TEXT BLOCK:

────────────────

I've spent half a century writing for radio and print (mostly print). I hope to still be tapping the keys as I take my last breath.
Totally unsuited and ill-prepared, Farouk inherited the throne of Egypt in 1936 at the age of 16. He was skilled at being a wastrel and womanizer, but not much else. His penchant for indulging his lavish lifestyle led to his removal in a coup in 1952.
The Muhammad Ali Dynasty
At the start of the 19th century, an Ottoman army was sent to push Napoleon out of Egypt. The Ottoman force was under the command of Muhammad Ali Pasha, an Albanian mercenary.
With Napoleon gone, Muhammad Ali formed an alliance with Egyptians who had resisted French occupation. In so doing, he created a power base that forced the Ottoman Sultan Mahmud II to recognize him as the de facto ruler of Egypt. So began the Muhammad Ali dynasty.
As the Ottoman Empire decayed, Muhammad Ali emerged as the main regional power. He conquered Sudan and began modernizing Egypt, handing over a strong and powerful state to his successors, until it landed in the untrained hands of Farouk I.
Farouk's Early Years
On February 11, 1920, Farouk arrived in this world, the only son of King Faud I of Egypt and his wife Nazli Sabri. He was born into a family of immense wealth in a country where the vast majority of the population was mired in poverty. At the time, Egypt and Sudan were British protectorates, and, by a treaty in 1922, the king had considerable power.
Faud was a highly controlling man who kept his son confined to the palace in which the family lived. However, Farouk was the centre of everybody's attention. When servants kiss the ground upon which you stand before kissing your hand you are likely to develop a heightened sense of self importance. So it was with young Farouk.
Tutors were brought in to educate the monarch-in-waiting, but the teachers quickly noticed something about their royal student—he was not remotely interested in learning anything. One of his tutors, Sir Edward Ford, described his student as “totally incapable of concentration.”
Faud decided his son should attend Britain's esteemed Eton College, a place that royals everywhere sent their sons to be educated. However, young Farouk foiled his father's plans by failing the entrance exam.
That mattered little because, on April 28, 1936, King Faud succumbed to a fatal heart attack. At 16, the poorly educated teenager became the ruler of Egypt and Sudan.
Farouk is “uneducated, lazy, untruthful, capricious, irresponsible and vain, though with a quick superficial intelligence and charm of manner.”
— Sir Miles Lampson, the British high commissioner to Egypt in 1937
King Farouk's Rule
On his return to Egypt, huge crowds greeted the new king, but his popularity honeymoon lasted mere months. He gave a radio broadcast to the people of Egypt: “I am prepared for all the sacrifices in the cause of my duty . . . My noble people, I am proud of you and your loyalty . . . We shall succeed and be happy.” He certainly intended to be personally happy and had no plans to make any sacrifices.

────────────────

According to the article on King Farouk, how did he foil his father's plan to send him to Eton College?

DATA FOR REVIEW:

────────────────

Relaxed structures: LiMnAs

Films of LiMnAs with (100) faces were cut to different thicknesses. Each has the bulk's composition, and bare surfaces. The in-plane lattice was held at the bulk's, and all atoms relaxed.

The (100) surface of LiMnAs (P4/nmm), 3.8 Å film, spin-polarized, not the ground state, relaxed in PBEsol (VASP):
6
Lattice="3.8202 0 0 0 6.1447 0 0 0 14.9101" pbc="T T F"
Li 1.91 2.994 6.301
As 0 4.644 6.476
Mn 1.91 5.951 6.65
Mn 0 0.193 8.26
As 1.91 1.5 8.435
Li 0 3.15 8.609

The (100) surface of LiMnAs (P4/nmm), 5.7 Å film, spin-polarized, not the ground state, relaxed in PBEsol (VASP):
9
Lattice="3.8202 0 0 0 6.1447 0 0 0 16.8203" pbc="T T F"
Li 1.91 3.071 6.249
As 0 4.76 6.367
Mn 1.91 5.948 6.844
As 1.91 1.571 8.41
Li 0 3.271 8.41
Mn 0 6.139 8.41
Mn 1.91 5.948 9.976
As 0 4.76 10.453
Li 1.91 3.071 10.571

The (100) surface of LiMnAs (P4/nmm), 7.6 Å film, spin-polarized, not the ground state, relaxed in PBEsol (VASP):
12
Lattice="3.8202 0 0 0 6.1447 0 0 0 18.7304" pbc="T T F"
Li 1.91 3.007 6.238
As 0 4.664 6.405
Mn 1.91 5.907 6.749
As 1.91 1.432 8.407
Li 0 3.115 8.365
Mn 0 6.09 8.425
Mn 1.91 0.054 10.306
As 0 4.713 10.323
Li 1.91 3.03 10.365
Mn 0 0.237 11.982
As 1.91 1.48 12.326
Li 0 3.138 12.493

The (100) surface of LiMnAs (P4/nmm), 9.6 Å film, spin-polarized, not the ground state, relaxed in PBEsol (VASP):
15
Lattice="3.8202 0 0 0 6.1447 0 0 0 20.6406" pbc="T T F"
Li 1.91 3.054 6.25
As 0 4.727 6.395
Mn 1.91 5.948 6.775
Li 0 3.163 8.349
Mn 0 0.013 8.428
As 1.91 1.477 8.441
Mn 1.91 0.03 10.32
Li 1.91 3.124 10.32
As 0 4.764 10.32
Mn 0 0.013 12.213
As 1.91 1.477 12.199
Li 0 3.163 12.292
Mn 1.91 5.948 13.865
As 0 4.727 14.246
Li 1.91 3.054 14.391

────────────────

WRITTEN ANSWER: He failed the entrance exam.